Community has become the theme running through so many of these articles. After one screening I watched a filmmaker throw a rucksack over her shoulder, unlock her bike and head for the station before travelling down to another part of the county where her own short film was screening the following morning. Independent cinema has always relied on generosity – filmmakers travelling around the country, championing one another’s work and I think that’s still the most valuable thing a festival can offer. That was why recently we spent so much time revisiting our mission statement. The team challenged ourselves to ask if we are still doing the things that mattered when we started. Looking back over eleven years there are events I’d repeat tomorrow and others that quietly disappeared – part of understanding your audience and recognising that a festival should never stop taking risks. Optimism has always been one of the values that has kept London Breeze moving forwards, because every experience teaches us something useful.

One of the articles that prompted the most discussion centred on premieres. A filmmaker friend had just finished her feature and was wrestling with the question of where it should be shown first. It’s a dilemma faced by almost everyone making independent films because the decision can shape a film’s entire festival journey. There is enormous pressure to secure a world premiere at a major festival and, understandably, festivals often favour films that haven’t screened elsewhere. A thoughtful premiere at the right festival can often have a greater impact than simply collecting the most prestigious laurel.

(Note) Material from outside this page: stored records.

First-principles data

1. wurtzite CuI: GGA-PBE lowest optical phonon frequency at Γ (imaginary shown as negative) 41.31 cm^-1
2. hexagonal Rb3As, -2% biaxial strain in the (0001) plane: GGA-PBE lowest optical phonon frequency at Γ (imaginary shown as negative) 36.46 cm^-1
3. NbP [I41md], at 7.5 GPa: MACE-MPA-0 (machine-learned potential) lowest optical phonon frequency at Γ (imaginary shown as negative) 152.1 cm^-1
4. C15 CaPd2 [Fd-3m], at 1.5 GPa: SevenNet-l3i5 (machine-learned potential) lowest optical phonon frequency at Γ (imaginary shown as negative) 61.84 cm^-1
5. IrPdSi2 [Pmm2]: PET-OMat-S (machine-learned potential) (remark: doubtful: it relaxed to a cell whose proportions differ from the given one's by over 8%) lowest optical phonon frequency at Γ (imaginary shown as negative) 122.2 cm^-1
6. orthorhombic FeSe2: r²SCAN lowest optical phonon frequency at Γ (imaginary shown as negative) 152.3 cm^-1
7. Ga2AlN3 [P3m1], +3% biaxial strain in the (0001) plane, other dimensions held: GGA-PBEsol lowest optical phonon frequency at Γ (imaginary shown as negative) 125.4 cm^-1
8. ZrSnO4 [Cmmm], -3% biaxial strain in the (010) plane, other dimensions held: GGA-PBEsol lowest optical phonon frequency at Γ (imaginary shown as negative) -27.95 cm^-1
9. Pb2Rh2O5 [P4/mmm]: MACE-MPA-0 (machine-learned potential) lowest optical phonon frequency at Γ (imaginary shown as negative) -189.2 cm^-1
10. Na2CoGaO4 [C2/m], +1.6% uniaxial strain along [010]: PET-OMat-S+D3(BJ) (machine-learned potential) lowest optical phonon frequency at Γ (imaginary shown as negative) 178.8 cm^-1
11. RuWN2 [R-3m]: PET-OMAD-S (machine-learned potential) lowest optical phonon frequency at Γ (imaginary shown as negative) -268.1 cm^-1
12. Ga2SeS, 2D slab: PET-OMAD-S (machine-learned potential) lowest optical phonon frequency at Γ (imaginary shown as negative) 55.89 cm^-1
13. MgSn5O6 [Cm]: SevenNet-l3i5+D3(BJ) (machine-learned potential) lowest optical phonon frequency at Γ (imaginary shown as negative) 47.24 cm^-1
14. Sr3Si2As4 [C2/c]: r²SCAN lowest optical phonon frequency at Γ (imaginary shown as negative) 58.26 cm^-1
15. Ni2TeO [P4/mmm]: CHGNet 0.3.0 (machine-learned potential) (remark: not the ground state) lowest optical phonon frequency at Γ (imaginary shown as negative) -320.2 cm^-1
16. zinc-blende GaAs [F-43m], +1.5% shear strain between [110] and [001]: GFN1-xTB (tight binding) lowest optical phonon frequency at Γ (imaginary shown as negative) 209.7 cm^-1
17. Nb2O5 [C2/m]: SevenNet-l3i5 (machine-learned potential) lowest optical phonon frequency at Γ (imaginary shown as negative) 88.93 cm^-1
18. LiPO3 [R3m]: rev-vdW-DF2 lowest optical phonon frequency at Γ (imaginary shown as negative) -53.21 cm^-1
19. RuPd2Co3Si3 [Amm2]: PET-OMat-S (machine-learned potential) lowest optical phonon frequency at Γ (imaginary shown as negative) 100.8 cm^-1
20. W2Ni [I4/mmm]: PET-OMat-S (machine-learned potential) lowest optical phonon frequency at Γ (imaginary shown as negative) 120.4 cm^-1
21. wurtzite AlN [P63mc], +1% uniaxial strain along [0001]: PBE+D2 lowest optical phonon frequency at Γ (imaginary shown as negative) 225.0 cm^-1
22. CdHg5Te6 [Pm]: PET-OMat-S (machine-learned potential) lowest optical phonon frequency at Γ (imaginary shown as negative) 24.38 cm^-1
23. WTi2VO8 [Pmmm]: SevenNet-0 (machine-learned potential) (remark: doubtful: it relaxed to a cell whose proportions differ from the given one's by over 8%) lowest optical phonon frequency at Γ (imaginary shown as negative) -207.9 cm^-1
24. BaSbCl [Cc]: GGA-PBEsol lowest optical phonon frequency at Γ (imaginary shown as negative) 30.15 cm^-1
25. CoTi2O4 [Fd-3m]: MACE-MPA-0 (machine-learned potential) lowest optical phonon frequency at Γ (imaginary shown as negative) 125.0 cm^-1
26. fluorite PrO2, at 8 GPa: PBEsol+U lowest optical phonon frequency at Γ (imaginary shown as negative) 283.7 cm^-1
27. InAlP2 [R3m], on the lattice of GaAlP2: GGA-PBEsol lowest optical phonon frequency at Γ (imaginary shown as negative) 47.98 cm^-1
28. CaF2 [Fm-3m], -1% uniaxial strain along [001]: PBE+D3(BJ) lowest optical phonon frequency at Γ (imaginary shown as negative) 249.6 cm^-1
29. α-GeTe [R3m], -0.75% biaxial strain in the (0001) plane: GGA-PBEsol lowest optical phonon frequency at Γ (imaginary shown as negative) 86.67 cm^-1
30. AgCu2Al [Imm2]: EAM (force field) lowest optical phonon frequency at Γ (imaginary shown as negative) 67.35 cm^-1
31. Ta4GeC3 [P-43m], +1% uniaxial strain along [001]: LDA lowest optical phonon frequency at Γ (imaginary shown as negative) 96.32 cm^-1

A similar conversation emerged recently, where a group of us found ourselves debating how festivals approach their juries. Some festivals keep the same jury members year after year, others appoint a chair and rotate the panel, while we’ve always preferred inviting a completely new mix of people each year. I love the fact that previous winners might find themselves sitting alongside producers, critics, filmmakers and industry professionals who have never met before. Every jury develops its own chemistry and its own way of thinking, which makes the conversations fascinating to observe. I still remember the year Vanessa Redgrave joined our jury. Deliberations stretched on for several hours because there was genuine disagreement about the winning film. Nobody was trying to win an argument; everyone simply cared deeply about reaching the right decision. Watching that process unfold reminded me that awards only carry real value when people are prepared to argue passionately for the films they believe deserve recognition.

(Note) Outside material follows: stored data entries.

Simulation summary

| crystal | space group | system | lab value | functional | remark | result |
|---|---|---|---|---|---|---|
| Bi2WO6 | Pca21 | - | - | r2SCAN+rVV10 | - | net magnetic moment 0.00 μB per atom |
| LiNbO3-type magnesium metastannate | - | (11-20) surface plane, against: InP | - | r2SCAN meta-GGA | - | semilocal ionisation energy 8.29 eV; semilocal electron affinity 5.10 eV |
| Ge2Se3 | P21/c | element: Se | - | r2SCAN+rVV10 | - | energy of a vacancy of Se in a face 1.52 eV |
| Sc3AsS2 | Immm, No. 71 | - | - | r2SCAN meta-GGA | - | elongation of the equilibrium shape 1.02; flatness of the equilibrium shape 1; mean surface energy of the equilibrium shape 0.652 J/m²; formation energy of a 5 nm particle -1.840 eV per atom; sphericity of the equilibrium shape 0.81 |
| ThFeAl4 | Pmma | - | - | r2SCAN meta-GGA | - | root-mean-square Fermi velocity 3.10 10⁵ m/s; plasma frequency along a 1.83 eV; plasma frequency along b 1.44 eV; plasma frequency along c 2.06 eV |
| Sr2Ga2O5 (strontium gallium oxide) | Pbca, No. 61 | interstitial Cd atom | - | the study of a defect (r2SCAN, against HSE06's band edges) | - | defect's formation energy in mid-gap, under the growth that favours it 2.02 eV; interstitial's formation energy in mid-gap, from its element 2.02 eV |
| NaTbSi2O6 | P-1, No. 2 | - | - | r2SCAN+rVV10 | - | formation energy -3.19 eV per atom |
| Cu2InAlTe4 (copper indium aluminum telluride) | I-4, No. 82 | vanadium substitutional on Cu | - | the study of a defect (r2SCAN+rVV10, along one configuration coordinate) | - | width of the defect's emission band at half its height, at 300 K 0.24 eV; defect's Huang-Rhys factor 14.8 |
| Pr3AlN (praseodymium aluminum nitride) | Pm-3m, No. 221 | (210) surface plane | - | r2SCAN meta-GGA | - | work function 2.74 eV |
| Sr2Sb (strontium antimonide) | I4/mmm, No. 139 | - | - | r2SCAN+rVV10 | - | net magnetic moment 0.00 μB per atom |
| K2TiTeS2 | Cmcm | - | - | r2SCAN+rVV10 | - | net magnetic moment 0.00 μB per atom |
| CdIn2GeN4 | Pmn2_1, No. 31 | - | - | G₀W₀@r2SCAN (with r2SCAN's spin-orbit coupling added) | - | theoretical least direct gap by G0W0 with spin-orbit coupling 1.35 eV; theoretical excess of the least direct gap over the band gap by G0W0 with spin-orbit coupling 0.00 eV |
| Rh4Cu | R-3m | - | - | r2SCAN, from the Fermi surface | - | mean plasma frequency 7.35 eV |
| Zr2Zn2Al | I4/mmm | - | - | r2SCAN meta-GGA | - | shear modulus 54 GPa; Young's modulus 138 GPa |
| SrNdAlO4 (strontium neodymium aluminum oxide) | I4mm, No. 107 | - | - | r2SCAN+rVV10 | - | electrons' distance to the next band at their edge 1.87 eV; holes' least distance to the next band, among the states near their edge 0.09 eV; hole mass in the lightest direction 0.92 mₑ; hole mass in the heaviest direction 47.81 mₑ; distance from the holes' edge to the other spin's 0.00 eV; holes' distance to the next band at their edge 0.43 eV |
| calcite-type ferric borate | R-3c, No. 167 | - | bulk modulus = 188 GPa (synchrotron powder XRD in a diamond anvil cell at room temperature) | r2SCAN+U+rVV10 | - | bulk modulus 201 GPa |
| Mg16Ge7Si8CN32 | Cm, No. 8 | - | - | r2SCAN, harmonic | - | lowest optical phonon at Γ (negative if imaginary) by r2SCAN 137 cm⁻¹; highest phonon at Γ without the LO shift by r2SCAN 959 cm⁻¹; lowest phonon among the waves that double the cell (negative if imaginary) by r2SCAN 69 cm⁻¹; most imaginary phonon (negative, or 0 if there is none) by r2SCAN 0 cm⁻¹; top of the phonon spectrum by r2SCAN 995 cm⁻¹; mean phonon frequency by r2SCAN 494 cm⁻¹ |
| intermetallic Mn3Os13 | Amm2, No. 38 | - | - | r2SCAN meta-GGA | - | mean energy of a set of vacancies 2.61 eV |
| ZrCo5Si3 (zirconium cobalt silicide) | P6_3/m, No. 176 | - | - | r2SCAN meta-GGA | the magnetic order is undecided | largest atomic moment 1.55 μB; magnetisation 0.18 T; size of the spin polarisation at Fermi level 2 %; lead of parallel spins over the best other order 1 meV per magnetic atom |
| LaRu2Si2N | I4/mmm, No. 139 | - | - | r2SCAN meta-GGA | - | bulk modulus 183 GPa |
| intermetallic Ti2Sn | P-62m, No. 189 | - | - | r2SCAN meta-GGA | - | bulk modulus 110 GPa |
| Sc3Ni6Zn2 | Im-3m | - | - | r2SCAN+rVV10 | - | elongation of the equilibrium shape 1; flatness of the equilibrium shape 1; mean surface energy of the equilibrium shape 2.008 J/m²; formation energy of a 5 nm particle -0.235 eV per atom; sphericity of the equilibrium shape 0.95 |
| Ba2MgO3 (barium magnesium oxide) | C2/c, No. 15 | - | - | G0W0 with the Bethe-Salpeter equation (from r2SCAN) | - | theoretical optical gap by G0W0 and the Bethe-Salpeter equation 5.13 eV; energy of the lowest direct exciton by G0W0 and the Bethe-Salpeter equation 5.13 eV; theoretical binding energy of the exciton that the optical gap counts 0.64 eV |
| ThIr2Si2 | P4/nmm | - | - | r2SCAN meta-GGA | - | bulk modulus 204 GPa |
| KTe | P63/mmc | - | - | r2SCAN meta-GGA | - | formation energy -1.00 eV per atom |
| intermetallic CaLaNi17 | R3m, No. 160 | - | - | r2SCAN meta-GGA | - | density 8.19 g/cm³; energy above competing phases 20 meV/atom; cohesive energy 4.56 eV/atom; states at Fermi level 0.96 per eV per atom |
| Ti4Mo2Si5 | Ibam | (031) surface | - | r2SCAN meta-GGA | - | work function 4.00 eV |
| Y3Te2S | C2/m, No. 12 | - | - | r2SCAN+rVV10 | - | formation energy -1.79 eV per atom |
| Zr4CuN2 (zirconium copper nitride) | Cmcm, No. 63 | interstitial P atom | - | r2SCAN meta-GGA | with one N atom pushed out of its site, with the framework broken | binding energy of one added P atom -0.43 eV |
| RbPrCdTe3 (rubidium praseodymium cadmium telluride) | Cmcm, No. 63 | - | - | r2SCAN+rVV10 | - | bulk modulus 21 GPa |
| HfTi3N4 (hafnium titanium nitride) | Cmmm, No. 65 | - | - | r2SCAN meta-GGA | - | shear modulus 190 GPa; Young's modulus 467 GPa |
| B2 MnNi | - | (110) surface plane | - | r2SCAN meta-GGA | - | adsorption energy of H by r2SCAN -0.72 eV; adsorption energy of CO by r2SCAN -1.856 eV; adsorption energy of H less that of CO by r2SCAN 1.13 eV |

The same principle applies to Q&As. One of the pleasures of writing these articles has been hearing from filmmakers and moderators about the techniques they’ve developed over the years. The best conversations don’t happen because somebody has written the perfect list of questions. They happen because trust has been built before the audience even walks into the room. A few minutes chatting over a coffee, discovering a shared interest or putting somebody at ease often does more for a Q&A than another hour of research. That feels like quite a useful lesson beyond festivals as well. People respond to curiosity far more readily than performance.

Writing these reflections has also encouraged me to look at the festival slightly differently. When you’re immersed in organising a festival, it’s remarkably easy to focus only on deadlines, sponsorship, ticket sales and logistics. These articles have forced me to pause each week and think about the bigger picture and they’ve become a reminder of why we started in the first place. The festival has been shaped by hundreds of filmmakers, volunteers, audiences, jury members, partners and friends who have each contributed something  and as we finalise our eleventh edition this October, I’m naturally proud of what we’ve achieved. But we won’t stand still – the greatest privilege of running a film festival isn’t simply watching films; it’s friendships and collaborations that grow around them. For 11 years we we’ve been building a community as well as a film festival and that makes me incredibly excited about what the next chapter might hold.